Document segment:
Well, I can't see your profile because it's not public. To recover the public status you can follow the steps in the e-mail they sent to you when it was turned private. I believe you can ask CS to switch it back. Sometimes it takes a couple of days.

 

To land jobs in a platform like this is not really easy, especially when you are a newcomer, because clients naturally tend to go with experienced freelancers. You can be a genius with 20 years of experience outside but here you are considered a newbie, until you cut your teeth. So if you don't have anything in your portfolio I suggest you create a piece and include it as a sample. It doesn't matter if it's a real job you did or a blog of yours. Once you land your first job and get the ball rolling things will be easier.

Work item:
Use the text above about a private profile and landing freelance jobs to answer these questions in full sentences.
1. Why is the writer unable to see the profile?
2. Which freelancers do clients naturally tend to go with?
3. What does the writer suggest to someone who has nothing in their portfolio?

Dataset section:
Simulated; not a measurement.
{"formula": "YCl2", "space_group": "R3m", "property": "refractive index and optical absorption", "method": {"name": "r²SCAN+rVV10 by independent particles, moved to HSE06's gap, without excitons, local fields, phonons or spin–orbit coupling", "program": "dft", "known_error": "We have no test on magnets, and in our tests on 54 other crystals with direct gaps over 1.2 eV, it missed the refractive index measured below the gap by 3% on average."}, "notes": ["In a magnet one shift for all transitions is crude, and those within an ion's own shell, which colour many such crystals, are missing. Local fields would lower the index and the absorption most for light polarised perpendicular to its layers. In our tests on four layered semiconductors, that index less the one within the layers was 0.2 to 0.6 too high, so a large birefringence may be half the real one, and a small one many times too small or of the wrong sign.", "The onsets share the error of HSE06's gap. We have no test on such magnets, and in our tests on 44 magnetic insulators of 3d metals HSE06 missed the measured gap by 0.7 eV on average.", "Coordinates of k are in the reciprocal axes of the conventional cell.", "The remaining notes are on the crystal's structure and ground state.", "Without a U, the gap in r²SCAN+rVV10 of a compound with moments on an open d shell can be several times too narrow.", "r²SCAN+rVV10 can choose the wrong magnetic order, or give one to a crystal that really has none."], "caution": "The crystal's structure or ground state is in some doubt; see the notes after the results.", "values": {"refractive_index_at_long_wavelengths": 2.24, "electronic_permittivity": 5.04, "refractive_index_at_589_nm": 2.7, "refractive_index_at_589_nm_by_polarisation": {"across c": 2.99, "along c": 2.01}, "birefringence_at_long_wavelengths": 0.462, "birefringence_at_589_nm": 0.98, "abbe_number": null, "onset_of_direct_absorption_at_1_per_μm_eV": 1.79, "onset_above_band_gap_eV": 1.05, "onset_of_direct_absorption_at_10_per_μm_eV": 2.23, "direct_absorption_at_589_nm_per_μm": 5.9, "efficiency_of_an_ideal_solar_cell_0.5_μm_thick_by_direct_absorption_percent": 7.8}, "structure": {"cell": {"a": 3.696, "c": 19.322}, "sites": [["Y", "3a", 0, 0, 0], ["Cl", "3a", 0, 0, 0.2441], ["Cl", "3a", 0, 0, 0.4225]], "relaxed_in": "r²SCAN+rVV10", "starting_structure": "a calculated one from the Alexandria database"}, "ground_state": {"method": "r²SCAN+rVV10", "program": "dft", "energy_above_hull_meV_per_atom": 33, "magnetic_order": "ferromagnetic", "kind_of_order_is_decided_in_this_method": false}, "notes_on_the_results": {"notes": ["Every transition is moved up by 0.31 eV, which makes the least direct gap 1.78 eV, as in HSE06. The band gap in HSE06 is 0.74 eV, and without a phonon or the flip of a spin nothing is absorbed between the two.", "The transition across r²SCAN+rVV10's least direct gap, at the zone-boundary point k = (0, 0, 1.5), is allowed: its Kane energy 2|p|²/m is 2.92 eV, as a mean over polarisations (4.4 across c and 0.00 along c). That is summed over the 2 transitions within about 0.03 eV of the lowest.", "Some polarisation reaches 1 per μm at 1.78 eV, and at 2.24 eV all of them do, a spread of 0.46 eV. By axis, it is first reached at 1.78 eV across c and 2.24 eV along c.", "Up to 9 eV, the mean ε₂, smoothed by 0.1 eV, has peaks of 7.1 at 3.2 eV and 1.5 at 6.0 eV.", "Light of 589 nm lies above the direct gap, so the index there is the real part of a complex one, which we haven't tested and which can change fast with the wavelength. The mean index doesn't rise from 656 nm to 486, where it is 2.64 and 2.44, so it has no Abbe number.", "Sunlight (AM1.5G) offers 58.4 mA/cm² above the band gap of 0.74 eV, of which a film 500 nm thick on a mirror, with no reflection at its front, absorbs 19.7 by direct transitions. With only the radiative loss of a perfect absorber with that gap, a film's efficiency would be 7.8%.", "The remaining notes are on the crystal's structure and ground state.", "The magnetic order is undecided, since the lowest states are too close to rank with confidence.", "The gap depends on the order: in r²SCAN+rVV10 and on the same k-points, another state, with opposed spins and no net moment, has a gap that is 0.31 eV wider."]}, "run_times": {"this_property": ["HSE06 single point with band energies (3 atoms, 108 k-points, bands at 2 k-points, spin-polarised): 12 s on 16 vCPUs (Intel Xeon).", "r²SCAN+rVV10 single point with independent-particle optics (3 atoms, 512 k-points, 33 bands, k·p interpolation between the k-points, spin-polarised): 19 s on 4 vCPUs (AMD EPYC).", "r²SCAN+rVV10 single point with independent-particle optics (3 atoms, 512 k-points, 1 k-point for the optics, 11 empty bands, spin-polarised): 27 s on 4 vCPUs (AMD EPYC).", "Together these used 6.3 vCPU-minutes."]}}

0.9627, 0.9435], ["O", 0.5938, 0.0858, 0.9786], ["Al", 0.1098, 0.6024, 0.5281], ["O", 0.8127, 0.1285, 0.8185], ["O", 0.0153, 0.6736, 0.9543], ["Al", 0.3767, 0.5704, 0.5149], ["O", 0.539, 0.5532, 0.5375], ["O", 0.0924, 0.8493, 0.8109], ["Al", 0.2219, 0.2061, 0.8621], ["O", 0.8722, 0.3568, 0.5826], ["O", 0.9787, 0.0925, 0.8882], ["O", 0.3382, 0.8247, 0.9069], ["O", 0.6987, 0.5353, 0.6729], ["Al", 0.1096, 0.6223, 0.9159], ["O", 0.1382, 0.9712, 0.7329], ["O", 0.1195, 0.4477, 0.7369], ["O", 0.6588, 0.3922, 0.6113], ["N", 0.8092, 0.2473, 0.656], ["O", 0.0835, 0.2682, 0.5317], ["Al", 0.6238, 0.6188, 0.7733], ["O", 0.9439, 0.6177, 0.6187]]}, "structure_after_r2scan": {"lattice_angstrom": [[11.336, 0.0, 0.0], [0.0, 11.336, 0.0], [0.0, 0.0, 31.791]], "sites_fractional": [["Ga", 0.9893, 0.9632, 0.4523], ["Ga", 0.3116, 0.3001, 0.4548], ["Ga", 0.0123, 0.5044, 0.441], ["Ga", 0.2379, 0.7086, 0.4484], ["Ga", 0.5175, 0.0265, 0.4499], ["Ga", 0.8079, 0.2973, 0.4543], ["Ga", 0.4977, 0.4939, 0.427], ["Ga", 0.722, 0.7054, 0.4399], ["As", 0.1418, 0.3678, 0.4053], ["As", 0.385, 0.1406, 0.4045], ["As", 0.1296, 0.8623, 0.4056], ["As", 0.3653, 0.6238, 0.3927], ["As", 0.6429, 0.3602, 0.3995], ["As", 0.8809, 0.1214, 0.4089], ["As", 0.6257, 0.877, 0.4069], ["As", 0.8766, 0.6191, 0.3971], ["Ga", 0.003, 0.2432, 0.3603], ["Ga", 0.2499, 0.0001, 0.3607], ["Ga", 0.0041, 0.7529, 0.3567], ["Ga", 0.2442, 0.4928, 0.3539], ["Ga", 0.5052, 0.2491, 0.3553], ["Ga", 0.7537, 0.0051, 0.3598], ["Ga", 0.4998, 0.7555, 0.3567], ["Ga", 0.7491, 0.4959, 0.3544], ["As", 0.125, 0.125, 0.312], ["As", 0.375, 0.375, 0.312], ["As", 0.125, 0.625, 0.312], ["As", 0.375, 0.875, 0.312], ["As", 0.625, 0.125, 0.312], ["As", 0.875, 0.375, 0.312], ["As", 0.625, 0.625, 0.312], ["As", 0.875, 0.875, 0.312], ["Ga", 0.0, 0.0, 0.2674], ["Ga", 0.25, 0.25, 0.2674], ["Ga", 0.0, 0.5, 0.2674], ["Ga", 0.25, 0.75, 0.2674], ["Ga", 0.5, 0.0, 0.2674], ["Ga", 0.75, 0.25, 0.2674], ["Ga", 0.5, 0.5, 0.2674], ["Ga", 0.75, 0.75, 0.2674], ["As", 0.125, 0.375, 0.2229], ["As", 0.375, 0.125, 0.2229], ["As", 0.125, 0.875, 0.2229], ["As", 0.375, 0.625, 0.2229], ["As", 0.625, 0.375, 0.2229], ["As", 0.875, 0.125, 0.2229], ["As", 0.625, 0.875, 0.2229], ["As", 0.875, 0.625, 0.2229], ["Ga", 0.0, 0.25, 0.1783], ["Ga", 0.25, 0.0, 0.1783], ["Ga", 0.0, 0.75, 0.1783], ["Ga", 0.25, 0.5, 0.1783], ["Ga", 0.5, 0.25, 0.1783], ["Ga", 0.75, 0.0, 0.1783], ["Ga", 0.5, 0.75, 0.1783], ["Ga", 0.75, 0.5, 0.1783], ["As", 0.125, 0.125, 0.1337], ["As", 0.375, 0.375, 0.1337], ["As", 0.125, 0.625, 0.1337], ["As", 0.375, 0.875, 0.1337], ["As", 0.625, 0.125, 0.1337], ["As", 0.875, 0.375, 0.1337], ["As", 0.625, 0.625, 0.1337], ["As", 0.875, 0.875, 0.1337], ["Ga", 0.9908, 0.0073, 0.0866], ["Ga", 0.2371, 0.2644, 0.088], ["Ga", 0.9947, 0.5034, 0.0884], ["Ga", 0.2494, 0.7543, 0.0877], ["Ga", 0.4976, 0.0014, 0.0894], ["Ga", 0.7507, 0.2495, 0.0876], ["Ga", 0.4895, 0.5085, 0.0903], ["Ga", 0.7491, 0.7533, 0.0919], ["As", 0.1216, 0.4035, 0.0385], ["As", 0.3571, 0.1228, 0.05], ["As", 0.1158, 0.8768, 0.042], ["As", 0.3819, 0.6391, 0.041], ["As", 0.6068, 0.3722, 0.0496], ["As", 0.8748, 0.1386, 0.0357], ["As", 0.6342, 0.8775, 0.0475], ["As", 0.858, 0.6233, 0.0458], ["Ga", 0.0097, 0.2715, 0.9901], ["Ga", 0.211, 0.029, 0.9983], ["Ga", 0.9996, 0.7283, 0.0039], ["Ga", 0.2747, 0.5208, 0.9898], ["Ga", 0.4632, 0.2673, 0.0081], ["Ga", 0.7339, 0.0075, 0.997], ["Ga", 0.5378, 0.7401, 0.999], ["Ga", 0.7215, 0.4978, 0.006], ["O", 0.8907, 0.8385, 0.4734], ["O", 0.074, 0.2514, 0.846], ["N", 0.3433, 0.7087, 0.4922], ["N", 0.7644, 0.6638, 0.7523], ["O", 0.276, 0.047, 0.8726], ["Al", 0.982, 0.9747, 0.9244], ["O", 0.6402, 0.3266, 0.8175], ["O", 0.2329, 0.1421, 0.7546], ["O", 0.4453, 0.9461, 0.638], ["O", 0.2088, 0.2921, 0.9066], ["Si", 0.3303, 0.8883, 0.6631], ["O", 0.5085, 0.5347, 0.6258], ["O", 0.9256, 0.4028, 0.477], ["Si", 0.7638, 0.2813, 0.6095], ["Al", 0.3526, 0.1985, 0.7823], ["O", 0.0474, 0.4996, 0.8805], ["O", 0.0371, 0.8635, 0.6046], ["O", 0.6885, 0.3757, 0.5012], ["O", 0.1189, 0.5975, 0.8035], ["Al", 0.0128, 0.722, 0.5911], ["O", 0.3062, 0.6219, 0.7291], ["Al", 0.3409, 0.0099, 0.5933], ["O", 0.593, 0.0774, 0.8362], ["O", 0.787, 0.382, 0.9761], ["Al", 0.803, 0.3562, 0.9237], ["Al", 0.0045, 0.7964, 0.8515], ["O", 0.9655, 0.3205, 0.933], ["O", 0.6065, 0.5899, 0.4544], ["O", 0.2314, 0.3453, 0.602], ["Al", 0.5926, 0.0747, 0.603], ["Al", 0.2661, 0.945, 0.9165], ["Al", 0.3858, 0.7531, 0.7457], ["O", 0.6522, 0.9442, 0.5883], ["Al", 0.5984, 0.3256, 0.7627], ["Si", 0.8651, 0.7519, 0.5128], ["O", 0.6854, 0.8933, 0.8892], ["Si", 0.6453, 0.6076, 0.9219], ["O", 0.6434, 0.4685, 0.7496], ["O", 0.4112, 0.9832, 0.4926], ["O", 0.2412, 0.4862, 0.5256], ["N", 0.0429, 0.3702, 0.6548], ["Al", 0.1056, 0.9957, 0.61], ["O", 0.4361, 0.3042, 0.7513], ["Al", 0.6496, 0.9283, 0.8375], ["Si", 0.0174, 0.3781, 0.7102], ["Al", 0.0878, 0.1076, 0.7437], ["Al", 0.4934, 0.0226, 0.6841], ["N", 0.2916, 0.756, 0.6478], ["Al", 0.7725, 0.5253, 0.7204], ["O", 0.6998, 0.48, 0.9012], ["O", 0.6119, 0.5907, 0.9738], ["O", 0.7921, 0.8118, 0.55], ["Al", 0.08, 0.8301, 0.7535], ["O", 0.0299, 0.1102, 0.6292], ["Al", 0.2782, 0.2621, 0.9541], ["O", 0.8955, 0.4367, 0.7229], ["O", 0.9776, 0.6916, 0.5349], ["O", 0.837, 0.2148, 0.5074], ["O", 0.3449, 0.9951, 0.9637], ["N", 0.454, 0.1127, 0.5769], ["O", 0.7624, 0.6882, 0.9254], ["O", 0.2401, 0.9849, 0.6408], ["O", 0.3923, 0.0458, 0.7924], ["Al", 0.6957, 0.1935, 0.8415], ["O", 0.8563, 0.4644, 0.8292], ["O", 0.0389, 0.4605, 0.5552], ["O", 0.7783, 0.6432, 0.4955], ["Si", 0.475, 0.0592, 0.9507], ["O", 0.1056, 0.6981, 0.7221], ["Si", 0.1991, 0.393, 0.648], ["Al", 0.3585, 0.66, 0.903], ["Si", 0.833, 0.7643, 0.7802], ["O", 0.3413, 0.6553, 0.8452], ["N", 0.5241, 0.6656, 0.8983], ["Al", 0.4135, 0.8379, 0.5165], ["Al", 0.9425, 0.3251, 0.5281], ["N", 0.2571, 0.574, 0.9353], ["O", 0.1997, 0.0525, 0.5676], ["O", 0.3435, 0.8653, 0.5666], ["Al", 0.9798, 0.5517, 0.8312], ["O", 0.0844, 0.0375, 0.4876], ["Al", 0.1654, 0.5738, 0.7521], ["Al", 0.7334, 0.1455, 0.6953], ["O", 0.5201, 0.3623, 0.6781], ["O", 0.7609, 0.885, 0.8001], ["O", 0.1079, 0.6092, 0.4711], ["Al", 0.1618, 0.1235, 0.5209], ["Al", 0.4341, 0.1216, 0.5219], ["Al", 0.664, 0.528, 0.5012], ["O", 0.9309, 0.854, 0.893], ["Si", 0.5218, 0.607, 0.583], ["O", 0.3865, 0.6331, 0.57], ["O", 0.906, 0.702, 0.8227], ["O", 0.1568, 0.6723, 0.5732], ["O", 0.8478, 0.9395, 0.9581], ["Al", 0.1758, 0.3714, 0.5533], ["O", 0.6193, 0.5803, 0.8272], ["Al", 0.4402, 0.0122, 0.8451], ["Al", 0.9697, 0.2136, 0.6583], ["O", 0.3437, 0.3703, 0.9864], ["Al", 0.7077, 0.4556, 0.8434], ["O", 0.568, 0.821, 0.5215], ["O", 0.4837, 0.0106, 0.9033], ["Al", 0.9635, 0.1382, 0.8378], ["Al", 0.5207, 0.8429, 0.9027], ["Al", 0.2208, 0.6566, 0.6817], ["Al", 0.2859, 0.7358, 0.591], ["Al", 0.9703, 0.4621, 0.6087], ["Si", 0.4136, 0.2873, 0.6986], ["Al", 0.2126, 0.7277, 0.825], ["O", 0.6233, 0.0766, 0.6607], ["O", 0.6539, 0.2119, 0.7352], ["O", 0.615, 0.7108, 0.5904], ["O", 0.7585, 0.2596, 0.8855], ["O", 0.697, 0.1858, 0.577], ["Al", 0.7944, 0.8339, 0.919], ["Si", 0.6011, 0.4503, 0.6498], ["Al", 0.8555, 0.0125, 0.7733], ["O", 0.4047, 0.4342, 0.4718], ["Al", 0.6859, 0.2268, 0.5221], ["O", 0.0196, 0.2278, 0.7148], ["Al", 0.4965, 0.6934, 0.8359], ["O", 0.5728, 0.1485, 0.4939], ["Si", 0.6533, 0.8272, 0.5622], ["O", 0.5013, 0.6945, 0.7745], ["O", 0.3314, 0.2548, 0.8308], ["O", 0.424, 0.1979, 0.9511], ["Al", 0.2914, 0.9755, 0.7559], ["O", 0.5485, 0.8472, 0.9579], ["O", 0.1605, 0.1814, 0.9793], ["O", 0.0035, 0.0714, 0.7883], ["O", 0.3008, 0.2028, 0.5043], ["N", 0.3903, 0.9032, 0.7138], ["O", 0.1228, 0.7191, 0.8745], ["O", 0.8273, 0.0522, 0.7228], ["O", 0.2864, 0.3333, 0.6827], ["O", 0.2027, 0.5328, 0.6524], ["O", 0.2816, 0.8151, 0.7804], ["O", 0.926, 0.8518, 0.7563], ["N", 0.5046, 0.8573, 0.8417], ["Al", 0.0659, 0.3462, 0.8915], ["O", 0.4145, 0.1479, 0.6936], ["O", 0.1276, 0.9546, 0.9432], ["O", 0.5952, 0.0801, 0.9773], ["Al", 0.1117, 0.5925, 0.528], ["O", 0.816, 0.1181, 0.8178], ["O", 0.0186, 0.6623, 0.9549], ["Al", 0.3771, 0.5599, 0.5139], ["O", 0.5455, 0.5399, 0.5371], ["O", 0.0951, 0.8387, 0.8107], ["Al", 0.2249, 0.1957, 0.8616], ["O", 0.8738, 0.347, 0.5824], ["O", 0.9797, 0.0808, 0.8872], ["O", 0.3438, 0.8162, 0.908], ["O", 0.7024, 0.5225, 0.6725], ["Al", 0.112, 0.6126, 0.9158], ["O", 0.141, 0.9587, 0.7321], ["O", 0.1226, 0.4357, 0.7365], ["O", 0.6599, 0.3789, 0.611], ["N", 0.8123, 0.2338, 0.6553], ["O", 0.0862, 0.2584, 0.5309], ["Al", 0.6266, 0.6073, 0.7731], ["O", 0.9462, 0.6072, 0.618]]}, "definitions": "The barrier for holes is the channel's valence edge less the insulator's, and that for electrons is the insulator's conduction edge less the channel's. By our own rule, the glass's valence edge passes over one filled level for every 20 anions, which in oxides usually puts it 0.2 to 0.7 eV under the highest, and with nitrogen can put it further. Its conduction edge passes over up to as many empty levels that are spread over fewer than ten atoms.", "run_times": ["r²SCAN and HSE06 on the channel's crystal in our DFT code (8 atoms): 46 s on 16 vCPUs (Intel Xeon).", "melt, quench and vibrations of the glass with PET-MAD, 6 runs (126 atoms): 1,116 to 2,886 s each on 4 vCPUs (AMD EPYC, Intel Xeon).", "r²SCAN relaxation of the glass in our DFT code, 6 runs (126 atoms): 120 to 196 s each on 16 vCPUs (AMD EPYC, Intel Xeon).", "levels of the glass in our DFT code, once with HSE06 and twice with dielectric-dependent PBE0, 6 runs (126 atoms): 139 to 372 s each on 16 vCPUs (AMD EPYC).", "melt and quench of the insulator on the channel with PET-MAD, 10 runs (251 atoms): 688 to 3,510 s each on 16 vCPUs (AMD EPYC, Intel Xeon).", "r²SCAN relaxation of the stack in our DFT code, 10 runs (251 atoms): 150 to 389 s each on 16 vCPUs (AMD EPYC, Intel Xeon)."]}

Answer for this exercise:
1. The writer is unable to see the profile because it is not public.
2. Clients naturally tend to go with experienced freelancers.
3. The writer suggests creating a piece and including it as a sample.